The second part, hosted by Chautuileo Tranamil, will teach people to use Indigenous symbolism and techniques in various forms of protest arts and artisanry, ranging from banner- and flag-making to weaving bracelets in Indigenous designs. As such, she will offer practical tools for starting the process of cultural repair for Indigenous people’s and their comrads.
 
✊🏽About the workshop-facilitators:
Esther Stanford-Xosei is a jurisconsult (legal specialist in jurisprudence), reparationist, (reparations activist), Ourstorian and dynamic community advocate specializing in the critical legal praxis of ‘law as resistance’. She is a modern day abolitionist and freedom fighter, passionate about law, justice and education and using those as tools in resisting forms of oppression and injustice.

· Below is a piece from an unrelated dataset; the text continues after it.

-10.182], [-2.096, 4.236, -9.978], [2.244, 8.884, -9.951], [1.978, 4.307, -9.819], [-2.17, 8.498, -9.765], [-4.346, 4.32, -8.564], [-8.562, 4.345, -8.458], [0.095, 8.699, -8.378], [-4.428, 8.577, -8.355], [-0.11, 4.313, -8.262], [-0.003, 10.866, -6.896], [-4.336, 6.402, -6.886], [-4.312, 10.806, -6.911], [0.004, 2.119, -6.832], [0.006, 6.527, -6.85], [2.16, 6.478, -5.344], [-2.16, 2.16, -5.344], [-2.16, 6.478, -5.344], [-2.16, 10.797, -5.344], [-6.478, 6.478, -5.344], [2.16, 8.638, -3.818], [-2.16, 4.319, -3.818], [-2.16, 8.638, -3.818], [-6.478, 4.319, -3.818], [2.16, 4.319, -3.818], [-4.319, 8.638, -2.29], [0.0, 0.0, -2.29], [0.0, 4.319, -2.29], [0.0, 8.638, -2.29], [-4.319, 4.319, -2.29], [-4.319, 10.797, -0.764], [0.0, 2.16, -0.764], [0.0, 6.478, -0.764], [-4.319, 2.16, -0.764], [-4.319, 6.478, -0.764], [-2.16, 6.478, 0.764], [-2.16, 10.797, 0.764], [-6.478, 6.478, 0.764], [2.16, 6.478, 0.764], [-2.16, 2.16, 0.764], [-2.16, 8.638, 2.29], [-6.478, 4.319, 2.29], [2.16, 4.319, 2.29], [2.16, 8.638, 2.29], [-2.16, 4.319, 2.29], [0.0, 4.319, 3.818], [0.0, 8.638, 3.818], [-4.319, 4.319, 3.818], [-4.319, 8.638, 3.818], [4.319, 8.638, 3.818], [0.0, 6.478, 5.344], [-4.319, 2.16, 5.344], [-4.319, 6.478, 5.344], [-4.319, 10.797, 5.344], [0.0, 2.16, 5.344], [-6.481, 6.378, 6.867], [2.156, 6.51, 6.88], [-2.133, 2.189, 6.896], [-2.163, 6.4, 6.887], [-2.18, 10.813, 6.857], [2.025, 4.261, 8.291], [-2.098, 8.619, 8.32], [2.228, 8.672, 8.416], [-6.394, 4.256, 8.504], [-2.198, 4.299, 8.536], [-4.349, 8.566, 9.635], [0.04, 9.407, 9.778], [-8.56, 4.397, 10.055], [-0.008, 4.438, 10.086], [-4.321, 3.846, 10.237], [-5.255, 10.579, 11.052], [-0.125, 7.221, 11.49], [-2.459, 6.676, 11.729], [-5.766, 7.319, 11.914], [-2.01, 1.53, 11.967], [0.38, 2.4, 12.413], [-2.394, 10.991, 12.554], [1.523, 5.458, 12.775], [-2.407, 4.165, 12.811], [-0.09, 9.812, 12.916], [-3.752, 8.784, 12.964], [-5.667, 4.697, 13.014], [3.913, 7.931, 13.047], [-1.068, 6.824, 14.14], [-3.699, 6.064, 14.387], [1.5, 7.76, 14.392], [-0.19, 4.139, 14.515], [-6.14, 7.561, 14.686], [-1.761, 1.811, 14.72], [-7.72, 5.236, 14.759], [-4.186, 3.161, 14.979], [-5.05, 10.091, 15.051], [-2.487, 11.039, 15.424], [-5.449, 5.328, 16.334], [-2.162, 4.623, 16.334], [-3.297, 7.889, 16.307], [0.054, 9.021, 16.288], [3.32, 8.258, 16.35], [1.096, 5.71, 16.348], [0.368, 2.494, 17.067], [-2.208, 1.888, 17.513], [-5.85, 7.873, 17.51], [-7.326, 3.996, 17.878], [-4.646, 3.197, 17.918], [-4.684, 10.389, 17.926], [-1.994, 9.583, 17.985], [1.54, 7.436, 18.418], [-3.535, 5.745, 18.402], [-1.09, 6.872, 18.768], [3.598, 9.001, 19.569], [-6.112, 5.756, 19.563], [0.355, 9.716, 19.573], [-3.96, 8.28, 19.572], [1.441, 4.678, 19.603], [-1.806, 3.601, 19.596], [-2.506, 11.115, 20.356], [-5.133, 10.58, 20.737], [-4.394, 3.606, 20.752], [-1.602, 8.402, 21.143], [1.088, 7.603, 21.236], [-3.263, 6.136, 21.207], [-0.584, 5.335, 21.285], [-5.692, 7.458, 21.661], [-2.095, 1.49, 21.647], [0.34, 2.577, 22.044], [-3.641, 9.021, 22.819], [-0.359, 10.11, 22.85], [1.74, 5.433, 22.838], [-2.512, 4.022, 22.859], [-5.76, 4.735, 22.838], [3.963, 7.974, 22.831]]}}], "notes_on_the_results": {"notes": ["in cell 1 the two interfaces together are rich in the semiconductor's anions, as the search could choose among a face's endings and add atoms; a real contact with fewer to draw on could have another barrier", "at electron barriers under 0.11 eV the Fermi level is inside r²SCAN's own conduction band, whose electrons may hold the barrier up", "a negative interface energy may mean that the two crystals gain by reacting, or may come from where a free chemical potential was put in its range. The barrier is that of the arrangements found, and another search could give a different one", "the search could add or remove atoms at the chemical potentials given, as if from a reservoir, and the interface energy includes what that gained; had the two crystals been their only source, with pure elements left over, the same cells would give 0.57 J/m², or less if those elements reacted in turn"]}, "run_times": ["structure search with the learned potential PET-MAD (159 atoms): 927 s on 16 vCPUs (AMD EPYC).", "r²SCAN relaxation in our DFT code (159 atoms): 264 s on 16 vCPUs (AMD EPYC).", "r²SCAN single point in our DFT code (159 atoms): 584 s on 60 vCPUs (Intel Xeon)."]}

Chautuileo Tranamil has worked on a global scale with grassroots communities, especially Indigenous peoples. As a Mapuche-Pewenche herself, she is committed to the well-being of Indigenous communities around the world. Through her work, she is always celebrating the spirit of Indigenous peoples, and honoring their rights, cultural beliefs and local practices. She is the co-founder of Indigenous Liberation and Aralez, a collective for decolonization.
 
✊🏽Time-line:
10:00-10:30 Walk-in / Coffee + Tea
10:30-12:30 Esther Stanford-Xosei Part 1: What does reparations entail? What tools do we have?
12:30-13:30 lunch (€4,50 to €5,50 pp)
13:30-15:00 Esther Stanford-Xosei Part 2: Interactive Session: Preparing your own moves for repair.
15:00-15:30 Break / Coffee + Tea / Walk-in Second Workshop.
15:30-17:30 Chautuileo Tranamil: Cultural visibility at demonstrations: Using Indigenous symbolism & techniques for making protest art (banners / bracelets / flags)
17:30-18:00 Walk-out
 
✊🏽Indigenous Liberation Day Festival & March:
This event is part of the activities surrounding Indigenous liberation Day. On October 12th, Aralez is organising a day full of activities as part of Indigenous Liberation Day: a solidarity march, Mapu commemoration and solidarity ceremony, a 1492 people’s tribunal, cultural performances and panels. Together we reflect upon on the day that Columbus invaded Abya Yala (the American continent) in 1492. A date that marks the symbolic beginning of European colonialism. Resulting in the break-down of the right to self-determination, identity and culture of Indigenous People’s worldwide. Indigenous land defenders are still displaced and killed; rivers and environment polluted; and land being colonised for large multinationals. The result is the current climate crisis. Therefore, it is time for reparations, justice and decolonisation!